Cairo: Egypt’s Ministry of Waqf (religious endowments), in charge of mosques in the mostly Muslim country, on Saturday suspended two of its officials in the southern province of Minya after a hardline cleric gave a sermon without a licence at a prayer marking Eid Al Fitr.

The action was taken against the ministry’s director in the province and a preacher at a local mosque. They have been suspended from duty pending questioning for allowing Osama Hafez, a senior leader in the radical Al Jamaa Al Islamia (Islamic Group) allied with the banned Muslim Brotherhood, to address worshippers on Friday, which marked the first day of Eid in Egypt.

The ministry said it had filed a legal complaint against Hafez for delivering the sermon without prior permission in violation of rules.

Minya, around 245 kilometres south of Cairo, was for decades a stronghold of ultra-conservative Islamists before Egyptian authorities moved to bring mosques across the country under state control around two years ago.

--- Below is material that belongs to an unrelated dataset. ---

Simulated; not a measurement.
{"formula": "Ba2BiInSe5", "space_group": "Cmc2_1", "property": "point defect", "of": {"defect": "La on Ba's site", "site": ["Ba", "4a", 0, 0.1134, 0]}, "method": {"name": "HSE06 supercell at one k-point, with the atoms held where r²SCAN+rVV10 left them after a search in PBEsol, and corrected for its size", "program": "VASP 6.6.1, with our DFT code for the band gap and the permittivities, and pydefect 0.10.1 for the correction", "known_error": "Twenty donors' levels were 0.13 eV from measured ones on average, but the eight deeper than 0.1 eV were 0.3 off and the worst 1.2."}, "notes": ["Charges from +1 to −1 were calculated, in a supercell of 54 atoms whose images lie 11.5 Å apart. There, at one mean-value k-point, away from Γ, VASP relaxed eleven defect structures with PBEsol, and then, with r²SCAN+rVV10, the best at each charge that the defect held. A relaxation stops, often at its first step in the second functional, once it is predicted to gain under 4 meV more in the first or 8 meV in the second, and that gain is counted. One that runs out of steps may have up to 50 meV left. The size correction (after Kumagai and Oba) uses a static permittivity of 16 to 37 by axis. Of two sites it is on the one that is lowest at a charge of +1, by 0.03 eV in PBEsol. Its other charges were started only there, and on another site its levels may differ.", "Only the nearest neighbours are listed, so longer bonds may be left out.", "A shallow level's depth isn't the hybrid's own, since the model takes its mass and permittivity from the study in r²SCAN."], "caution": "Some of these results are doubtful; see the notes after them.", "structure": {"cell": {"a": 4.325, "b": 19.093, "c": 13.23}, "sites": [["Ba", "4a", 0, 0.1134, 0], ["Ba", "4a", 0, 0.129, 0.3735], ["Bi", "4a", 0, 0.2163, 0.6632], ["In", "4a", 0, 0.442, 0.2438], ["Se", "4a", 0, 0.045, 0.6322], ["Se", "4a", 0, 0.2847, 0.0177], ["Se", "4a", 0, 0.3125, 0.32], ["Se", "4a", 0, 0.3585, 0.6843], ["Se", "4a", 0, 0.4957, 0.914]], "relaxed_in": "r²SCAN+rVV10", "starting_structure": "a measured one from the Crystallography Open Database"}, "values": {"host_band_gap_eV": 1.78, "stable_charges": [1, 0], "transition_levels": [{"charges": "+1/0", "above_valence_band_eV": 1.78, "below_conduction_band_eV": 0.0, "kind": "shallow donor"}]}, "ground_state": {"method": "r²SCAN+rVV10", "program": "our DFT code", "energy_above_hull_meV_per_atom": 0, "magnetic_order": "none"}, "notes_on_the_results": {"notes": ["VASP then ran HSE06 on two of the defect's structures and on the perfect cell, with the atoms held. Those are the states that were stable in r²SCAN or might become so, with any other spin that lay lowest in PBEsol but that neither of the two could hold, and the hybrid hasn't tested any other charge. The valence-band top is the perfect cell's highest level, moved by r²SCAN's step from its k-point to the true top, and the gap of 1.8 eV is HSE06's by our DFT code. These values leave out spin–orbit coupling, which narrows the ground state's gap by 0.10 eV.", "As the Fermi level rises through the gap, the defect's charge goes from +1 to 0. (+1/0) is shallow: no deeper state of its electron was found, and a hydrogen-like model with a calculated band mass of 0.24 free-electron masses binds it by under 0.01 eV. No negative state was found to be stable in the gap.", "Counting from the valence-band top, the study from r²SCAN+rVV10's energies, in the same gap, has (+1/0) shallow, under 0.01 eV from the conduction-band bottom by a hydrogen-like model.", "At a charge of +1, it has 8 Se at 3.07 to 3.41 Å, where Ba had 8 Se at 3.28 to 3.51 Å.", "In HSE06 some of the charge is in a band at a charge of 0, so that state is left out.", "Where La has a partly filled d or f shell, its levels are less sure, since its structures and spins come from semilocal functionals, and a hybrid too can misplace such a shell. At a charge of −1 the extra electrons spread widely from each of the search's usual starting structures that settled in PBEsol, whose conduction band lies too low. So four distorted starting structures were relaxed again at a k-point where that band lies 0.77 eV higher. The lowest structure that kept those electrons localised gave no such state back at the usual k-point, with its atoms held. A DX centre isn't ruled out.", "These further numbers aren't settled. A state at a charge of 0 isn't counted, since some of the charge is in a band. If it is counted, then by HSE06's own states, at +1 and 0, (+1/0) lies 0.21 eV inside the conduction band. The energy of so spread an electron depends on the cell. At its one k-point, the perfect crystal's lowest empty level lies 0.37 eV above the conduction-band bottom, and the electron gains up to 0.08 eV by exchange with itself.", "The remaining notes are on the crystal's structure and ground state.", "Spin–orbit coupling narrows the gap in r²SCAN+rVV10 little, if at all. In our tests on such compounds of Pb, Bi or Po, that gap was typically 20 to 30% narrower than HSE06's, which may itself be too wide."]}, "run_times": {"this_property": ["Our DFT code, r²SCAN single point, 2 runs (18 atoms): 53 s (20 k-points) and 2.5 min (80 k-points) on 4 vCPUs (Intel Xeon).", "Our DFT code, r²SCAN single point with band energies (18 atoms, 20 k-points, bands at 48 k-points): 37 s on 16 vCPUs (AMD EPYC).", "Our DFT code, r²SCAN single point with band energies, 3 runs (18 atoms): from 70 s (20 k-points, bands at 6 k-points) to 82 s (60 k-points, bands at 4 k-points) on 4 vCPUs (Intel Xeon), summing to 3.9 min.", "Our DFT code, HSE06 single point with band energies (18 atoms, 24 k-points, bands at 1 k-point): 3.5 min on 32 vCPUs (AMD EPYC).", "Our DFT code, r²SCAN DFPT Γ-point phonons, permittivity and Born charges with their ground state (18 atoms, 40 k-points, further k-points of its own for the field's response): 18 min on 4 vCPUs (Intel Xeon 6975P-C).", "pydefect, finite-size charge corrections, 12 runs: 2 to 3 s each on 4 vCPUs, summing to 31 s.", "Its runs, timed or not, include those on the perfect crystal, and the semilocal search for the defect's structures."]}}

A senior Waqf official told state-run newspaper Al Ahram that Hafez gave the sermon illegally after the mosque’s appointed preacher failed to show up to lead the Eid prayer.

Al Jamaa Al Islamia insisted that Hafez did nothing wrong. “Hafez regularly prays in this mosque and worshippers there ask him in particular to lead them,” Abdul Rahman Saqr, a leading member of the group, told independent newspaper Al Masry Al Youm.

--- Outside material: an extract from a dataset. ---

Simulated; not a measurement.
{"formula": "La2FeGe2", "space_group": "C2/m", "property": "orbital make-up of the electronic states", "method": {"name": "r²SCAN, with Löwdin's projections of the states", "program": "our DFT code", "known_error": "In our tests on 61 crystals, our DFT code and VASP agreed within 0.05 eV on a centre and 1 point on a share nine times in ten, but another choice of orbitals often changes a share by 10 to 60% of itself, and typically moves a centre by 0.1 eV, or by 0.3 for an early metal's d and 0.7 for a metal's p."}, "notes": ["Our DFT code projects the states on free atoms' orbitals, made orthogonal by Löwdin's method, and our own script averages over energy, so counts and shares are approximate.", "A shell's centre is the mean energy of the middle 80% of its filled states, over all its element's atoms, and its marks are the means around their 10% and 90% points. Its count includes its share of the bonds, so a formally empty shell has one too.", "Energies are from the Fermi level, and states are counted down to −12 eV, or −17 for La 5d, Ge 4s and Ge 4p. A shell may have gaps between its marks, so its centre is a mean and needn't be a level. Weight in a distant band can pull a mark far out, and the centre too.", "Densities of states are of both spins, and are converged to about 5%, except beside narrow peaks and in dips. Those at the Fermi level are averaged over about 0.1 eV, so beside a steep edge they take in its tail.", "The rest of the states lies in shells that aren't named, such as most elements' outer s, or in no orbital, as between the atoms. Most metals' empty p shells aren't projected on, so their neighbours' counts and shares take in part of that weight.", "The d shell of La is wide enough to take in part of the neighbours' states, so its weight in the filled states and at the Fermi level can be too high.", "The f shell of La is empty in the free atom, so its count is mixed in from other states, and its weight in the filled states and at the Fermi level depends much on the projection.", "The remaining notes are on the crystal's structure and ground state.", "r²SCAN puts the magnetic metals Cr, Fe and Co too low in energy beside many of their compounds, so one that has been made can seem unstable, most of all where that element is among its competing phases.", "r²SCAN can give a metal moments that are too large, or that the real one lacks, and can choose the wrong order."], "caution": "The crystal's structure or ground state is in some doubt; see the notes after the results.", "structure": {"cell": {"a": 11.64, "b": 4.362, "c": 10.765, "beta": 118.99}, "sites": [["La", "4i", 0.0014, 0, 0.1666], ["La", "4i", 0.1866, 0, 0.6016], ["Fe", "4i", 0.2831, 0, 0.1326], ["Ge", "4i", 0.3296, 0, 0.9262], ["Ge", "4i", 0.4983, 0, 0.6288]], "relaxed_in": "r²SCAN", "starting_structure": "a guess, made by putting other elements into a structure that a learned potential had relaxed, and scaling its cell"}, "values": {"filled_shells": {"La 5d": {"electrons_per_atom": 2.2, "centre_eV": -2.09, "lower_mark_eV": -6.9, "upper_mark_eV": -0.4}, "La 4f": {"electrons_per_atom": 0.2, "centre_eV": -1.55, "lower_mark_eV": -4.7, "upper_mark_eV": -0.3}, "Fe 3d": {"electrons_per_atom": 6.6, "centre_eV": -2.96, "lower_mark_eV": -4.2, "upper_mark_eV": -0.8}, "Ge 4s": {"electrons_per_atom": 1.4, "centre_eV": -8.46, "lower_mark_eV": -9.3, "upper_mark_eV": -5.8}, "Ge 4p": {"electrons_per_atom": 3.0, "centre_eV": -2.31, "lower_mark_eV": -4.3, "upper_mark_eV": -0.9}}, "states_at_the_fermi_level_per_eV_per_atom": 0.35, "mean_states_per_eV_per_atom_in_ranges_from_the_fermi_level": {"−1.5 to 0 eV": 0.71, "−0.3 to 0 eV": 0.37, "0 to 0.3 eV": 0.79, "0 to 1.5 eV": 0.86}, "shares_at_the_fermi_level_percent": {"La 5d": 40, "Fe 3d": 37, "Ge 4p": 11, "La 4f": 5, "Ge 4s": 1, "the rest": 6}, "states_at_the_fermi_level_per_eV_per_atom_of_its_element": {"La 5d": 0.34, "La 4f": 0.045, "Fe 3d": 0.64, "Ge 4s": 0.008, "Ge 4p": 0.095}}, "ground_state": {"method": "r²SCAN", "program": "our DFT code", "energy_above_hull_meV_per_atom": 89, "magnetic_order": "antiferromagnetic"}, "notes_on_the_results": {"notes": ["Within 1.5 eV of the Fermi level the density of states, per eV and atom and averaged over about 0.1 eV, is highest (1.07) at the upper end of that range. Within 1.5 eV of the Fermi level it is lowest (0.32) at −0.05 eV.", "The remaining notes are on the crystal's structure and ground state.", "In its magnetic order, a distortion strains the crystal by up to 0.3% and shifts atoms by up to 0.03 Å, which is averaged out in the structure that is given."]}, "run_times": {"this_property": ["Our DFT code, r²SCAN single point with density of states (20 atoms, 120 k-points, 672-point k-mesh for the density of states, spin-polarised): 4.8 min on 16 vCPUs (AMD EPYC)."]}}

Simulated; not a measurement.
{"series": "Single impacts of Ar on graphite(0001), at 45° from the normal, aimed at point 3 of an evenly scattered sequence", "what_changes": "the impact's energy", "about": "These values are gathered from the members' own records, and the series may have further members that aren't given here. A pair of members is compared in the methods that have both. The methods disagree on it if two put it in opposite orders, each by more than any stated margin, and it's otherwise too close to tell if one is within that margin. Signs are counted likewise. A percentage is null where the mean size is within the margin. Agreement between methods doesn't show that they're right.", "quantities": [{"quantity": "the share of its energy that the projectile takes away, in %", "methods_and_checks": ["Each value is from one trajectory of a neutral atom into a slab at rest, by Born–Oppenheimer dynamics in VASP in the functional that is named. Its check against measurements is under way."], "members": [{"member": "5 eV", "note": "In r²SCAN: The Ar is reflected, and keeps 2.76 eV (55.2% of its energy). Nothing else leaves within 218 fs. No bond is left broken or new. Its own record lists a doubt.", "r²SCAN": 55.2}, {"member": "14 eV", "note": "In r²SCAN: The Ar is reflected, and keeps 6.30 eV (45.0% of its energy). Nothing else leaves within 170 fs. No bond is left broken or new. Its own record lists a doubt.", "r²SCAN": 45.0}]}, {"quantity": "the projectile's greatest depth beneath the host's highest atom, in Å", "methods_and_checks": ["Each value is from one trajectory of a neutral atom into a slab at rest, by Born–Oppenheimer dynamics in VASP in the functional that is named. Its check against measurements is under way."], "members": [{"member": "5 eV", "note": "Its own record lists a doubt.", "r²SCAN": -2.01}, {"member": "14 eV", "note": "Its own record lists a doubt.", "r²SCAN": -1.61}]}, {"quantity": "the greatest kinetic energy of any of the slab's atoms, in eV", "methods_and_checks": ["Each value is from one trajectory of a neutral atom into a slab at rest, by Born–Oppenheimer dynamics in VASP in the functional that is named. Its check against measurements is under way."], "members": [{"member": "5 eV", "note": "Its own record lists a doubt.", "r²SCAN": 0.32}, {"member": "14 eV", "note": "Its own record lists a doubt.", "r²SCAN": 1.32}]}, {"quantity": "the potential energy at the step with the greatest force on the projectile, in eV", "methods_and_checks": ["Single points in VASP on structures from one r²SCAN trajectory for each member, counted from the slab at rest and the projectile far away. All the methods share those structures, and what an impact leaves is partly chance, so their agreement doesn't make a jump between members a trend. No such energy has been checked against a measurement."], "members": [{"member": "5 eV", "note": "Its own record lists a doubt.", "r²SCAN": 1.77, "r²SCAN+rVV10": 1.64, "PBEsol": 1.61, "RPBE": 2.04}, {"member": "14 eV", "note": "Its own record lists a doubt.", "r²SCAN": 5.2, "r²SCAN+rVV10": 5.02, "PBEsol": 4.73, "RPBE": 5.51}], "agreement": {"margin": 0.2, "all methods": {"on_each_member's_sign": {"agree": 2, "disagree": 0}, "on_each_pair's_order": {"agree": 1, "disagree": 0}}, "r²SCAN+rVV10 against r²SCAN": {"on_each_member's_sign": {"agree": 2, "disagree": 0}, "on_each_pair's_order": {"agree": 1, "disagree": 0}, "mean_difference": -0.155, "mean_absolute_difference_as_percent_of_the_mean_size": 4.4, "mean_absolute_difference_in_changes_between_members_as_percent_of_their_mean_size": 1.5}, "PBEsol against r²SCAN": {"on_each_member's_sign": {"agree": 2, "disagree": 0}, "on_each_pair's_order": {"agree": 1, "disagree": 0}, "mean_difference": -0.315, "mean_absolute_difference_as_percent_of_the_mean_size": 9.0, "mean_absolute_difference_in_changes_between_members_as_percent_of_their_mean_size": 9.0}, "RPBE against r²SCAN": {"on_each_member's_sign": {"agree": 2, "disagree": 0}, "on_each_pair's_order": {"agree": 1, "disagree": 0}, "mean_difference": 0.29, "mean_absolute_difference_as_percent_of_the_mean_size": 8.3, "mean_absolute_difference_in_changes_between_members_as_percent_of_their_mean_size": 1.2}}}]}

“No-one can prevent the Al Jamaa leaders from being there [in the mosque].”

The move against Hafez came days after the Ministry of Waqf slapped a ban on well-known cleric Mohammad Jebril after he gave a sermon in a Cairo mosque seen as critical of the government and its loyalists and slanted towards the Muslim Brotherhood.

Authorities also barred Jebril from leaving for Britain after the Ministry of Waqf accused him of manipulating religion for political gains.

Jebril has denied the accusation in a Facebook post.

Thousands of the Brotherhood’s followers have been rounded up since 2013 when the army toppled president Mohammad Mursi, a senior leader in the Islamist group, following enormous street protests against his rule.

The government has since sought to tighten its grip on mosques, denying the Brotherhood and allied groups a major forum to influence devout Muslims.